ABOUT THIS EXERCISE:
Use the Knowledge Base page to answer these questions.
(a) About how many tokens does each chunk contain when text is split during content ingestion?
(b) Which measure is used to find similar chunks at runtime?
(c) What are the four sync schedule choices for re-fetching content from a URL?

Knowledge Base

Overview

The Knowledge Base is your agent’s memory. It stores information about your business - FAQs, services, pricing, policies - that agents reference when answering questions. Using RAG (Retrieval Augmented Generation), agents can provide accurate, contextual responses based on your actual content rather than making things up.

How It Works

Vector Search Technology

Magpipe uses pgvector for semantic search:

Content Ingestion
- You add a URL or document
- Content is fetched and cleaned
- Text is split into chunks (~500 tokens each)
Embedding Generation
- Each chunk is converted to a vector embedding
- Embeddings capture semantic meaning
- Stored in PostgreSQL with pgvector
Runtime Retrieval
- When a caller asks a question
- Question is converted to an embedding
- Similar chunks are found via cosine similarity
- Top 3-5 most relevant chunks are retrieved
Context Injection
- Retrieved chunks are added to the agent’s context
- Agent uses this information to answer accurately
- Responses cite actual content from your knowledge base

Why RAG?

Without knowledge base:

“What are your business hours?” “I don’t have that information.” ❌

With knowledge base:

“What are your business hours?” “We’re open Monday through Friday, 9 AM to 5 PM, and Saturday from 10 AM to 2 PM.” ✓

Adding Knowledge Sources

From URL

Add content from any public webpage:

Navigate to Knowledge

Go to Knowledge from the main navigation.

Click Add Source

Click the + Add Source button.

Enter URL

Paste the full URL of the webpage to import. Example: https://yoursite.com/faq

Set Sync Schedule

Choose how often to re-fetch content:

Every 24 hours
Every 7 days
Every month
Every 3 months

Submit

Click Add Source. Processing begins immediately.

Protected Pages

For pages behind authentication: Bearer Token / API Key:

Check “Requires authentication”
Select “Bearer Token”
Enter your token: your-api-key-here

Basic Auth:

Check “Requires authentication”
Select “Basic Auth”

PROVIDED MATERIAL:
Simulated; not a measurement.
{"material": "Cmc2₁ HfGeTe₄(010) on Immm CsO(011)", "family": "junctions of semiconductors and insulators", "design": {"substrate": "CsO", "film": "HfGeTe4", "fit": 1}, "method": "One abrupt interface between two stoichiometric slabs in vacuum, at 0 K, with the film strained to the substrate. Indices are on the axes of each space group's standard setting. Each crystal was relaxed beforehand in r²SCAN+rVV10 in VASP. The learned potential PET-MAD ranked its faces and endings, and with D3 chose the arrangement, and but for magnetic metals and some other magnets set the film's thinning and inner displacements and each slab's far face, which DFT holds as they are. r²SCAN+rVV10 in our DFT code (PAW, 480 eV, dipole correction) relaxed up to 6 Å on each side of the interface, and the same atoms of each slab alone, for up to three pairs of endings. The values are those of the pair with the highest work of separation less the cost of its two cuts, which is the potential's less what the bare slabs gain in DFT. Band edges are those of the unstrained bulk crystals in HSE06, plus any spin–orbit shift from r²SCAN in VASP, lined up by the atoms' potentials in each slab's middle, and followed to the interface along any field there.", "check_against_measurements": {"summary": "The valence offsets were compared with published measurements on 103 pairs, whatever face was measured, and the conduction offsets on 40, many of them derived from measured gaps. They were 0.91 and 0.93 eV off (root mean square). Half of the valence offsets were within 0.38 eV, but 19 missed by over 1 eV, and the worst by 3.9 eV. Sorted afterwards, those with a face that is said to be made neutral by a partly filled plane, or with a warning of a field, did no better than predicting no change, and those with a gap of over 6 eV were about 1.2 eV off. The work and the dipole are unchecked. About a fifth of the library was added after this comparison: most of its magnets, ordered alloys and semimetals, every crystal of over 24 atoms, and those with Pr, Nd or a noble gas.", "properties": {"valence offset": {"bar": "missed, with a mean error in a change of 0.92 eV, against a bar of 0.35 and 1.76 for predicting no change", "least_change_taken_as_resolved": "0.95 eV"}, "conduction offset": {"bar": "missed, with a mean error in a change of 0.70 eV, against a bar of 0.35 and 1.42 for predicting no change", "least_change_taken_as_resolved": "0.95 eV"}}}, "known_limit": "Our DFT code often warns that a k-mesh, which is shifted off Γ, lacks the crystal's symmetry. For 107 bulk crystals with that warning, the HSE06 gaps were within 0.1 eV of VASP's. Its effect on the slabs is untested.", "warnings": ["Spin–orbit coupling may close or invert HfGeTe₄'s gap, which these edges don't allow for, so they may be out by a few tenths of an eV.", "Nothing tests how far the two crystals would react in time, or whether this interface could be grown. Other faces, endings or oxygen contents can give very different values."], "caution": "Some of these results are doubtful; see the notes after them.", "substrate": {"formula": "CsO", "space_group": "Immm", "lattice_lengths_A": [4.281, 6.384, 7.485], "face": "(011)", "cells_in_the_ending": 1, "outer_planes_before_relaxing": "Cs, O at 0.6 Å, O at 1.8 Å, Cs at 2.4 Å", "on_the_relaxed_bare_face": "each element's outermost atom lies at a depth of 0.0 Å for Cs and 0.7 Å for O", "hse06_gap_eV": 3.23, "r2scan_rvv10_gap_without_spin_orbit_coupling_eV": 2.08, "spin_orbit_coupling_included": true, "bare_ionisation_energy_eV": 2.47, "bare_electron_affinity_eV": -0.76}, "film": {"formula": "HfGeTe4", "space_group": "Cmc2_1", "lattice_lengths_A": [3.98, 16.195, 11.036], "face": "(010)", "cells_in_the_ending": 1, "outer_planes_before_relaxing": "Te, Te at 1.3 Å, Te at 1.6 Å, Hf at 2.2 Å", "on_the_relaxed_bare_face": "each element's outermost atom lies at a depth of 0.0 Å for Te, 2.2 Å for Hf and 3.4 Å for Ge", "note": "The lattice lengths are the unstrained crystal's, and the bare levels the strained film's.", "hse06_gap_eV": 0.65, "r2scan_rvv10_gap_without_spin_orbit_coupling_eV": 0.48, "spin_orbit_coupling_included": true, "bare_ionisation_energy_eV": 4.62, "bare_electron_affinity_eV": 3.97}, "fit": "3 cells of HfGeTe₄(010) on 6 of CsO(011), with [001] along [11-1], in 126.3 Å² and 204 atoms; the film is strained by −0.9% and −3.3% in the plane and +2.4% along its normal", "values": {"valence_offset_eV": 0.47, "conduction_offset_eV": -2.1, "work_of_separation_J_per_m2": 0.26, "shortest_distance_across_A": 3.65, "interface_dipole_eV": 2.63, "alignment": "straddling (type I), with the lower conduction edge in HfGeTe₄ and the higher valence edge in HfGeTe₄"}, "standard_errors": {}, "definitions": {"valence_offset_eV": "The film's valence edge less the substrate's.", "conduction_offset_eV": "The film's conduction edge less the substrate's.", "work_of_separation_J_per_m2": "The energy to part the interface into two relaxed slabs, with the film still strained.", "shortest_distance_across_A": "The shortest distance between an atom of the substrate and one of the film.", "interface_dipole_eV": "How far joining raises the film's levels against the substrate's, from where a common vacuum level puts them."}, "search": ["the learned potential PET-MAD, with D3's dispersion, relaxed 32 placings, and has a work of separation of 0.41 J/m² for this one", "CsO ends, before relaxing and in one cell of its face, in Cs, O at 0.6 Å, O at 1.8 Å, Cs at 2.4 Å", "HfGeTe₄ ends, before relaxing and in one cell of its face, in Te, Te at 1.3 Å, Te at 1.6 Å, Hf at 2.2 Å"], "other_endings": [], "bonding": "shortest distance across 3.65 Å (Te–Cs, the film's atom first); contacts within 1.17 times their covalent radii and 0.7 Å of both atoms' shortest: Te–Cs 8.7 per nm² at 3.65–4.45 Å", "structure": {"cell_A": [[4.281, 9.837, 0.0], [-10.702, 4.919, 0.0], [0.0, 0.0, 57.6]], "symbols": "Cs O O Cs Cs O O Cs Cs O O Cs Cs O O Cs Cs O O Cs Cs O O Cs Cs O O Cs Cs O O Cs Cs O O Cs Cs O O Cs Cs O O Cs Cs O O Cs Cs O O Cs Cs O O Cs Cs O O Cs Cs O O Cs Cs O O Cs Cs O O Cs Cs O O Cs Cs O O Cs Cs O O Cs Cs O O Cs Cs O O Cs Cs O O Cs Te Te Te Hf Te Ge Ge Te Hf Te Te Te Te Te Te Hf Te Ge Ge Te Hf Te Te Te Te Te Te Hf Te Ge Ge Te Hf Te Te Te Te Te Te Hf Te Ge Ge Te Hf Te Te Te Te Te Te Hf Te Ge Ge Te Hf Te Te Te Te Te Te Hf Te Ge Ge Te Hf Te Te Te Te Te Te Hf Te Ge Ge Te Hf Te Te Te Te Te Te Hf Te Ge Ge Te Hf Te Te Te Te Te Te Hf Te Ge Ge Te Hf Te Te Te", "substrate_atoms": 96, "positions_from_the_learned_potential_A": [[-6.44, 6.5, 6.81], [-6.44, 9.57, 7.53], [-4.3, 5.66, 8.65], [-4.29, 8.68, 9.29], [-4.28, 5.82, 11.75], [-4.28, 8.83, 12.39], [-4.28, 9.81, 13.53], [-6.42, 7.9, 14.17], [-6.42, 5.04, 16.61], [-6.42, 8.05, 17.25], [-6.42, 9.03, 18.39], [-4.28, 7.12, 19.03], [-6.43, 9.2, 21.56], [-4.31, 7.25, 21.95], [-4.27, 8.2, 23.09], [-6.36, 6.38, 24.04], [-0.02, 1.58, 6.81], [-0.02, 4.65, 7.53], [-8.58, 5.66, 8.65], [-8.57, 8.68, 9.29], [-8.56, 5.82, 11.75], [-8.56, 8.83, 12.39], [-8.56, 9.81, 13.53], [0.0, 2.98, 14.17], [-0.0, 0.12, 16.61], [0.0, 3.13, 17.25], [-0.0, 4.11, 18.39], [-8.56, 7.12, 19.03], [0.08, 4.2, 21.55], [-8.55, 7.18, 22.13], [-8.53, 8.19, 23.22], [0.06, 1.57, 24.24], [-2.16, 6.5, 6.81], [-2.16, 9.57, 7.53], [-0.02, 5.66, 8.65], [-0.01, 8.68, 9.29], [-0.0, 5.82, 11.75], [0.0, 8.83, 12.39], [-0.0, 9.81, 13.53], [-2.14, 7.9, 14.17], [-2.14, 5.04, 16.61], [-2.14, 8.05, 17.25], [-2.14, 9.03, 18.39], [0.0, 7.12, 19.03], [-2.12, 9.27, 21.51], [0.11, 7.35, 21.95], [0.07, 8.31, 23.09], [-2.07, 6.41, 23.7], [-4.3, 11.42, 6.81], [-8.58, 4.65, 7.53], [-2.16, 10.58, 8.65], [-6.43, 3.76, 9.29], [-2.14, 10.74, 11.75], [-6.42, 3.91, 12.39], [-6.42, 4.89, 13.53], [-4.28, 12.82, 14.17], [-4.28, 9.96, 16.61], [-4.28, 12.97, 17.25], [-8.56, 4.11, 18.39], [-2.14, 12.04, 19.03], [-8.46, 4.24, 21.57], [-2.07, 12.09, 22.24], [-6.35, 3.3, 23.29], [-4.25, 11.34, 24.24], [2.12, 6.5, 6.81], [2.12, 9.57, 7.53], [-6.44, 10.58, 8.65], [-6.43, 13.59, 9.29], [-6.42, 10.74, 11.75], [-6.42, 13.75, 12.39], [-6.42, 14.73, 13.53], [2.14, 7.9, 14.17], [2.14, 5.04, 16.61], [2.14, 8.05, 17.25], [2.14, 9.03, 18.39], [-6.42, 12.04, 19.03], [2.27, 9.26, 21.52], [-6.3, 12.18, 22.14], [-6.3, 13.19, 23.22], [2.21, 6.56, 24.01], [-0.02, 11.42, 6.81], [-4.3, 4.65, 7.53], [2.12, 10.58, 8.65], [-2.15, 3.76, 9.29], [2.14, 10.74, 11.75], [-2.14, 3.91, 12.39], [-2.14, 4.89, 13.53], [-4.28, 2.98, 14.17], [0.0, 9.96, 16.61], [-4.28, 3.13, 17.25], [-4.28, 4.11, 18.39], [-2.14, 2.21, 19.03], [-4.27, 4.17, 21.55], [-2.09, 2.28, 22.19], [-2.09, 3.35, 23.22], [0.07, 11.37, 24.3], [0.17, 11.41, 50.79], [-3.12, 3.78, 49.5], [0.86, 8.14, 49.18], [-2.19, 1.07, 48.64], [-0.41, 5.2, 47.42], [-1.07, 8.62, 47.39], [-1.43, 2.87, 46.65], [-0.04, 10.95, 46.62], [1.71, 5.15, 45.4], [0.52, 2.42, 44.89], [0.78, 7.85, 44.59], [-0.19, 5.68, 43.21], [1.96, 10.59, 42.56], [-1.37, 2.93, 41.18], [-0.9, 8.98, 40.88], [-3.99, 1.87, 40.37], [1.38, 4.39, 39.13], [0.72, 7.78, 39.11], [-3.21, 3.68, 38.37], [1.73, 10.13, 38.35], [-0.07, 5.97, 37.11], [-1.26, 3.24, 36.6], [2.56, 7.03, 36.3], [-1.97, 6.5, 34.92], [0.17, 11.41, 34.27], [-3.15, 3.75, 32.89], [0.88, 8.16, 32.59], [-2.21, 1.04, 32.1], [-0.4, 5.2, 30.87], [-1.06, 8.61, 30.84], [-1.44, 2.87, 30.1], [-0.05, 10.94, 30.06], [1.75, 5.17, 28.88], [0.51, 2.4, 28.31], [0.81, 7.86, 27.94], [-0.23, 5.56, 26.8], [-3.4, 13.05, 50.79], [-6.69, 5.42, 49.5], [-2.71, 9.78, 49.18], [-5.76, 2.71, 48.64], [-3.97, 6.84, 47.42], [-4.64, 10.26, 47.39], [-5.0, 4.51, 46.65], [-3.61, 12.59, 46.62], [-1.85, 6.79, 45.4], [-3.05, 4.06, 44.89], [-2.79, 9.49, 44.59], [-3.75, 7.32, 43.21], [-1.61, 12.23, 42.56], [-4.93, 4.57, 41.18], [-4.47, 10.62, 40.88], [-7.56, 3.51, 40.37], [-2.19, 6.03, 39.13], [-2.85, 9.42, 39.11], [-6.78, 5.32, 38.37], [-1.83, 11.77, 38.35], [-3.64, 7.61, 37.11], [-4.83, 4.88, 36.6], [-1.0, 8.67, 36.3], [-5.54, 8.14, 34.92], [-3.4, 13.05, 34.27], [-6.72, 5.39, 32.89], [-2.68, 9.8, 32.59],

SOLUTION FOR THIS PROBLEM:
(a) About 500 tokens.
(b) Cosine similarity.
(c) Every 24 hours, every 7 days, every month and every 3 months.